**EXERCISE:** According to the text on product roadmaps, what value is most commonly used for the vertical axis?

**DOCUMENT PASSAGE:**
BEGIN

Who's Driving Your Product Roadmap?

Our clients are finding that Product Roadmaps can attempt to serve two masters and fail both. For example, we’ve seen Sales teams insert a customer’s pet feature into the product plan in order to close a sale. At the same time, Product Management uses the roadmap to assure the CEO that they plan to support her vision even though Engineering has not even seen it. To use Product Roadmaps at cross-purposes misses the point of the tool.

In other cases, Product Roadmaps are cartoonish and made to satisfy eager B2B customers. They lack real meaning or vitality for an organization that desperately needs the strategic clarity that they foster.

A Product Roadmap is a visual representation of a company’s product strategy. It helps orient Engineering, Marketing, Sales, support, and the C-suite towards common product development goals. Its benefits include:

  • Inspiring the organization to see how they might get operational leverage by creating derivative products off of platforms
  • Setting expectations for when the organization will deliver products/services to market
  • Serving as an organizing principle for decisions around technology requirements, resource allocation, and product positioning
  • Moving the organization to think about conflicts in resources and potential bottlenecks.

A Product Roadmap spans two product cycles (about 24-36 months) with a monthly granularity at most. The vertical axis is the most important strategically. It represents the products, how they relate to each other, and how they might relate to the competition in ways that matter. Although cost is the most common value for the vertical axis, it can also plot speed or the key-feature parameter.

Articulating a common vision for success is hardly a new concept, although it is rarely the case that all stakeholders and contributors comprehend the vision fully. What is new is the emphasis on how product differentiation supports competitive advantage. When product innovation is more important than distribution strategy, or financial engineering, the Product Roadmap is your most important planning document.

Your company can generate a product plan from a variety of sources. Some, however, are based on a functionally-focused view of the problems you are trying to solve: Engineering sees it one way, Marketing another, and Sales yet another. Such views rarely incorporate sufficient inputs. They tend to be neither reliable nor comprehensive.

A robust Product Roadmap is driven by Marketing, but created cross-functionally and reviewed and approved by the C-suite. You should not communicate it outside of the company unless it is sanitized and approved by management. Rather, use it to focus the organization on the sequence of products you will develop over time.

The Product Roadmap is a living document that serves as a repository for project ideas that are ready to enter the product development process. Review and update it on a quarterly basis at a minimum.

Which Business Problems Does the Tool Solve?

Often individuals and managers in organizations say that there is no strategy, or if it exists, they say that it is poorly communicated. An often-referenced Product Roadmap allows for better strategic alignment and, as a result, greater engagement. It also helps the executive management team and product marketing to manage the inputs that feed the new product development process.

While a Product Roadmap should never preclude competitive reactions or innovation from “cutting in front of the line,” it does provide an active plan for what should be next in line for development. The active use of a Product Roadmap enables innovation in two ways:

  • It communicates what is important to the organization.
  • It provides a strategic context for engineers, researchers, and other creative individuals to create concepts that support, complement, and extend the strategic intent of the roadmap.

END

**DATASET CONTENT:**
BEGIN

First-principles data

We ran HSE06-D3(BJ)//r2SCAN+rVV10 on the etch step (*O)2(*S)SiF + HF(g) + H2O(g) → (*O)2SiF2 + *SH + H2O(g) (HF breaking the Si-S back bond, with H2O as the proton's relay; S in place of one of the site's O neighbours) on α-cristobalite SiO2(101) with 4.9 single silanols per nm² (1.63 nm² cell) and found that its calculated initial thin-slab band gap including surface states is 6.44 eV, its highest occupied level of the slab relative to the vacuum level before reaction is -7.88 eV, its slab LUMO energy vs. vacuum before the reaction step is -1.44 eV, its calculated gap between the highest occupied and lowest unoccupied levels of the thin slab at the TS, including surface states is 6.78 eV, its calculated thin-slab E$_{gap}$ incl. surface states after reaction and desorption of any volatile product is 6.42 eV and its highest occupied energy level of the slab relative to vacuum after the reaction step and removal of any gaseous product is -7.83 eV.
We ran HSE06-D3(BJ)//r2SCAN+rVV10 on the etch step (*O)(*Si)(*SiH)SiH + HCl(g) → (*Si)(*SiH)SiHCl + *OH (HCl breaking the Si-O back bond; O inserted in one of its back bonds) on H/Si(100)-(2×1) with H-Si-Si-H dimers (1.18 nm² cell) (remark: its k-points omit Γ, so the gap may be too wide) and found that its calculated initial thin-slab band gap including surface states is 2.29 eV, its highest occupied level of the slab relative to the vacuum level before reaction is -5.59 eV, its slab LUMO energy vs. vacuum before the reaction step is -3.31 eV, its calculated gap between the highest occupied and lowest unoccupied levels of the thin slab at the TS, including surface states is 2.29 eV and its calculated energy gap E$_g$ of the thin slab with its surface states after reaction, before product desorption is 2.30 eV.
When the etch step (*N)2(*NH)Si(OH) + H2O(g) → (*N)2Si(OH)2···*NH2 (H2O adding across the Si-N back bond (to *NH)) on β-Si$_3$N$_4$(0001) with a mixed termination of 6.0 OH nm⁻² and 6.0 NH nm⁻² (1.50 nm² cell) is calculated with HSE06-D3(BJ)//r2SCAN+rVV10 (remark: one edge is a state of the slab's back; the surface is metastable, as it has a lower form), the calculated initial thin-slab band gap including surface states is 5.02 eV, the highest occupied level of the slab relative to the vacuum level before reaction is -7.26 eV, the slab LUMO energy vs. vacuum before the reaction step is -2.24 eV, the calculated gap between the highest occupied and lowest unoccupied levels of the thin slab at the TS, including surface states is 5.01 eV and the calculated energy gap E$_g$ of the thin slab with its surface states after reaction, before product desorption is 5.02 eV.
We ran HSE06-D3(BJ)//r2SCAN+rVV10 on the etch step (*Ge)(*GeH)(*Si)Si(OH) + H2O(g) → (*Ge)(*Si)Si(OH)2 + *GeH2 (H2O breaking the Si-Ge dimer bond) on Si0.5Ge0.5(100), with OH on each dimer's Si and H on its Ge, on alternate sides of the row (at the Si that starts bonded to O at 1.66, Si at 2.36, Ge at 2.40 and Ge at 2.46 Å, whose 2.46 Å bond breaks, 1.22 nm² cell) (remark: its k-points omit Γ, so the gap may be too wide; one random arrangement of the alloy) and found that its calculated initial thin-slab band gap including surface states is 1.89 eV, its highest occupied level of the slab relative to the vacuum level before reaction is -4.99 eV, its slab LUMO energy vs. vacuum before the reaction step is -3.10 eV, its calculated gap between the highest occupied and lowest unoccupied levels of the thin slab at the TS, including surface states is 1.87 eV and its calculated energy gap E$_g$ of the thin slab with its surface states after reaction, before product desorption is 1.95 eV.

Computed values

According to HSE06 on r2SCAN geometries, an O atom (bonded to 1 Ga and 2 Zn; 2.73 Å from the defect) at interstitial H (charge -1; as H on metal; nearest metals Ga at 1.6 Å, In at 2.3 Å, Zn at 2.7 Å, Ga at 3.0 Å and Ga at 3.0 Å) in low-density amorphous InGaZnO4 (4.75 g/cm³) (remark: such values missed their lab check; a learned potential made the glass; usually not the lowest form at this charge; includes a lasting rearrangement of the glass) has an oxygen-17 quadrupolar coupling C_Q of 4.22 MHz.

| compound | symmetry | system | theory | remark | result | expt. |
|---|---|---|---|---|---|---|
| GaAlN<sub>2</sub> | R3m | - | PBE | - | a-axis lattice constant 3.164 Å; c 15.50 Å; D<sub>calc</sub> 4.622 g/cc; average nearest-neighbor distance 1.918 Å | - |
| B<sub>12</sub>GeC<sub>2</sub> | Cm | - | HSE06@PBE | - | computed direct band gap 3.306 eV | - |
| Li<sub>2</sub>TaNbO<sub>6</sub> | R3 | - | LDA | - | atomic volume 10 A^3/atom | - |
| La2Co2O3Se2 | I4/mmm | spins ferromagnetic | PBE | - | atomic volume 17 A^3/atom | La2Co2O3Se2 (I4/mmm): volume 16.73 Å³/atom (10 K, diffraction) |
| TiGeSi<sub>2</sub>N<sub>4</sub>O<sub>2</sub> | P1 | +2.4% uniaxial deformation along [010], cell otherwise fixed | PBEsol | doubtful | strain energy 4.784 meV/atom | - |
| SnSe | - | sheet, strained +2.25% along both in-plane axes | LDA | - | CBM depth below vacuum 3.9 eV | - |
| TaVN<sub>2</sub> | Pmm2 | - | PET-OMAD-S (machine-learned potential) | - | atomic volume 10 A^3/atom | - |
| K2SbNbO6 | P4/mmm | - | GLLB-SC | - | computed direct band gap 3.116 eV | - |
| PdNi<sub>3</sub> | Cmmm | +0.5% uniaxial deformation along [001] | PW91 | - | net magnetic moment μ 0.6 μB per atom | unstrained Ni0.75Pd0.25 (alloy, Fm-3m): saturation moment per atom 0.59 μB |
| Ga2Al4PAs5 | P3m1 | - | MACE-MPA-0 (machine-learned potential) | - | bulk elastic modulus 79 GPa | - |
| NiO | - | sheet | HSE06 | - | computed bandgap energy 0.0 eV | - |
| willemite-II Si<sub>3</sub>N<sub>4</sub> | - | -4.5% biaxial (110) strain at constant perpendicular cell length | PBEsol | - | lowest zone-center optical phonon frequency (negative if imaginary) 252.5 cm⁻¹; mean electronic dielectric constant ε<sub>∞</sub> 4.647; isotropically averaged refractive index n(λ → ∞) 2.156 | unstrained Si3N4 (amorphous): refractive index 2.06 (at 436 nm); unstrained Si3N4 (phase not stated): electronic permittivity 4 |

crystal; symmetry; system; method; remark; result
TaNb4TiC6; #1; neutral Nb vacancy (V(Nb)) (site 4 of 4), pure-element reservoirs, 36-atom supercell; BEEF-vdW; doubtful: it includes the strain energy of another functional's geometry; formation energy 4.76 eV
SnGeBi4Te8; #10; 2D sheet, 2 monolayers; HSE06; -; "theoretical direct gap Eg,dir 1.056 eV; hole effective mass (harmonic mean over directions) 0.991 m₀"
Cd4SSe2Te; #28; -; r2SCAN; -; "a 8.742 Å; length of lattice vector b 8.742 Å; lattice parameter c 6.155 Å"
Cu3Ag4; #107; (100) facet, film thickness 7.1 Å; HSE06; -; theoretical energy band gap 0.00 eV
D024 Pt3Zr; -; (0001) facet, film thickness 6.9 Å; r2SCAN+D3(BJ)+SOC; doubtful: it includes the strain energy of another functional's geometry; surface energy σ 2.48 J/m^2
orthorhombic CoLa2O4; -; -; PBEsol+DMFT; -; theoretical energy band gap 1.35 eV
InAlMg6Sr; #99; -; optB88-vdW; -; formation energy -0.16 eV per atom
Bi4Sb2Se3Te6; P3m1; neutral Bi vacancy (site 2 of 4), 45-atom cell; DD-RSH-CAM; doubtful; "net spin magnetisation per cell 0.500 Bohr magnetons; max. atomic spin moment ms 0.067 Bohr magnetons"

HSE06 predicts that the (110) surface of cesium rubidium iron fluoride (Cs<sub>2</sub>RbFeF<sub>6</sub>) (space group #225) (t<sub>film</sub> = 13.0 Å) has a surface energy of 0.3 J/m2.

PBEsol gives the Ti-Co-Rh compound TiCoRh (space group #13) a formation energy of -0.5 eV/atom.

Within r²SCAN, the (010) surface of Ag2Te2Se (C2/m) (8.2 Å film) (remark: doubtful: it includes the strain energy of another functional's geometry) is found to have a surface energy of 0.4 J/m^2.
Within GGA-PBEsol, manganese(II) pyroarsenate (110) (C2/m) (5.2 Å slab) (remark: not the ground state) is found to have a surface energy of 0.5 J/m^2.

END
BEGIN

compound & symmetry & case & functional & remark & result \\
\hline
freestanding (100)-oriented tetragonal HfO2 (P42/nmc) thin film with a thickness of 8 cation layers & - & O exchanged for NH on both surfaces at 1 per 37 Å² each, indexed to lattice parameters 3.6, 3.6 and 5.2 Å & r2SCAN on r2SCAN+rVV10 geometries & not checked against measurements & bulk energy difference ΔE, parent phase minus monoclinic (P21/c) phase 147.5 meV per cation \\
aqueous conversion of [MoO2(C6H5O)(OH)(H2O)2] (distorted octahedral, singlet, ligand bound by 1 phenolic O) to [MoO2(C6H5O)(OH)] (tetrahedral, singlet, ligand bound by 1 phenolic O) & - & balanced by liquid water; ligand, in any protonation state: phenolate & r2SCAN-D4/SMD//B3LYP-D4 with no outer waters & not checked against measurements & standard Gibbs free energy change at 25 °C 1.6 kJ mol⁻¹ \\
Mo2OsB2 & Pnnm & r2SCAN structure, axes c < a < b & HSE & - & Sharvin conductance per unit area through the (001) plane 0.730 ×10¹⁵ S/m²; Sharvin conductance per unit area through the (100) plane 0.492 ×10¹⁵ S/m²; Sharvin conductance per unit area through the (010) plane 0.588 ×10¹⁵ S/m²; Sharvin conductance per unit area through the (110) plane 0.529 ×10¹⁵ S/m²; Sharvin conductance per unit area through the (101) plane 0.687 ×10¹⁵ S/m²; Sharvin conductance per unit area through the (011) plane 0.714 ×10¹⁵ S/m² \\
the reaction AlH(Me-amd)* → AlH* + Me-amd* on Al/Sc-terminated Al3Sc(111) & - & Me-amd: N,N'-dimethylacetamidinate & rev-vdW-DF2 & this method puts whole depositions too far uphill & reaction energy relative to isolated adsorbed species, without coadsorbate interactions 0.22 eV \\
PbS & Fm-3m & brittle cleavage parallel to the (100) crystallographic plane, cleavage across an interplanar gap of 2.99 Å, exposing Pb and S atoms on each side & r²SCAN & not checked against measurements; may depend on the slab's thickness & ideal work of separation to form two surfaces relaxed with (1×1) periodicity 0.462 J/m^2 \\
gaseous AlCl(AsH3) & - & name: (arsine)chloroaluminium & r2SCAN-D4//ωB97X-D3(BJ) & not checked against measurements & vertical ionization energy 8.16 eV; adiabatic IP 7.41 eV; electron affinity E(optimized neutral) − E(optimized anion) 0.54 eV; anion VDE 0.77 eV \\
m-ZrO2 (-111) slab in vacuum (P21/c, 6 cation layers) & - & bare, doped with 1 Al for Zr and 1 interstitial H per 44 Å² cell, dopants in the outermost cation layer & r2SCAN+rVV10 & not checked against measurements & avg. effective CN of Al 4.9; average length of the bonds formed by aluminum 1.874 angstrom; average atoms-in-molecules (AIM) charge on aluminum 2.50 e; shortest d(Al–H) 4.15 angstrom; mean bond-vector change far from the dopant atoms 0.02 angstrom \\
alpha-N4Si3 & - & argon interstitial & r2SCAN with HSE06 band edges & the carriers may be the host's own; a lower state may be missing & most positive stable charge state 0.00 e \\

END
BEGIN

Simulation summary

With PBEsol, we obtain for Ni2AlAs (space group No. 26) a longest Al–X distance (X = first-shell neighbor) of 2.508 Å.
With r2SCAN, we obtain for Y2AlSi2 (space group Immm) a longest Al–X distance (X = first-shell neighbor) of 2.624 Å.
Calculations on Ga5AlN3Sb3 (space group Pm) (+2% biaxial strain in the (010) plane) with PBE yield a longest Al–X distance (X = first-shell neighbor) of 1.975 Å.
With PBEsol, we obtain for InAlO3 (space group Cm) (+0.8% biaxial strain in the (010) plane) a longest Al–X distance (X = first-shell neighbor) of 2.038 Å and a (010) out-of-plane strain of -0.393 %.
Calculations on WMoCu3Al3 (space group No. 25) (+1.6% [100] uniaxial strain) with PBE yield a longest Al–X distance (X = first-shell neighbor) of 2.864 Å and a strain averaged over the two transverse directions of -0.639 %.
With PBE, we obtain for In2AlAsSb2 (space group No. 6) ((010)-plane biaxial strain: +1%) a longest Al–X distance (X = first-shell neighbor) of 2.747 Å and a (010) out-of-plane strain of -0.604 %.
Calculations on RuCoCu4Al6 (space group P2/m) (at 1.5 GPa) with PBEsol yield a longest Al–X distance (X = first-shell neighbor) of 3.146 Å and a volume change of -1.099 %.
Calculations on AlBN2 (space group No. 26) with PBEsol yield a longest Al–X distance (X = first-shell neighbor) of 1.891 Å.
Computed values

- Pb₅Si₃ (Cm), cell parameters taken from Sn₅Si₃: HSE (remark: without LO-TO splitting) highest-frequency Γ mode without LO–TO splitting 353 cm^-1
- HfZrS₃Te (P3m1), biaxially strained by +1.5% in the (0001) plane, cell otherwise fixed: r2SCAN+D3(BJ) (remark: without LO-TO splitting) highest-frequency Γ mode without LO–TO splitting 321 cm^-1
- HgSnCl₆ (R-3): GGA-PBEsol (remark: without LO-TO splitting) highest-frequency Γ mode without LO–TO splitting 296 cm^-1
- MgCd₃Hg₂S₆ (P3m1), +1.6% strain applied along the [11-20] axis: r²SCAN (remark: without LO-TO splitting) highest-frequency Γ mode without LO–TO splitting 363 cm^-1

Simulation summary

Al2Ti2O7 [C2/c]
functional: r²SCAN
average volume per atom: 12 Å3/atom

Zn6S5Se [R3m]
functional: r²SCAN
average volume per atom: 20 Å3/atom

END

**RESPONSE:** Cost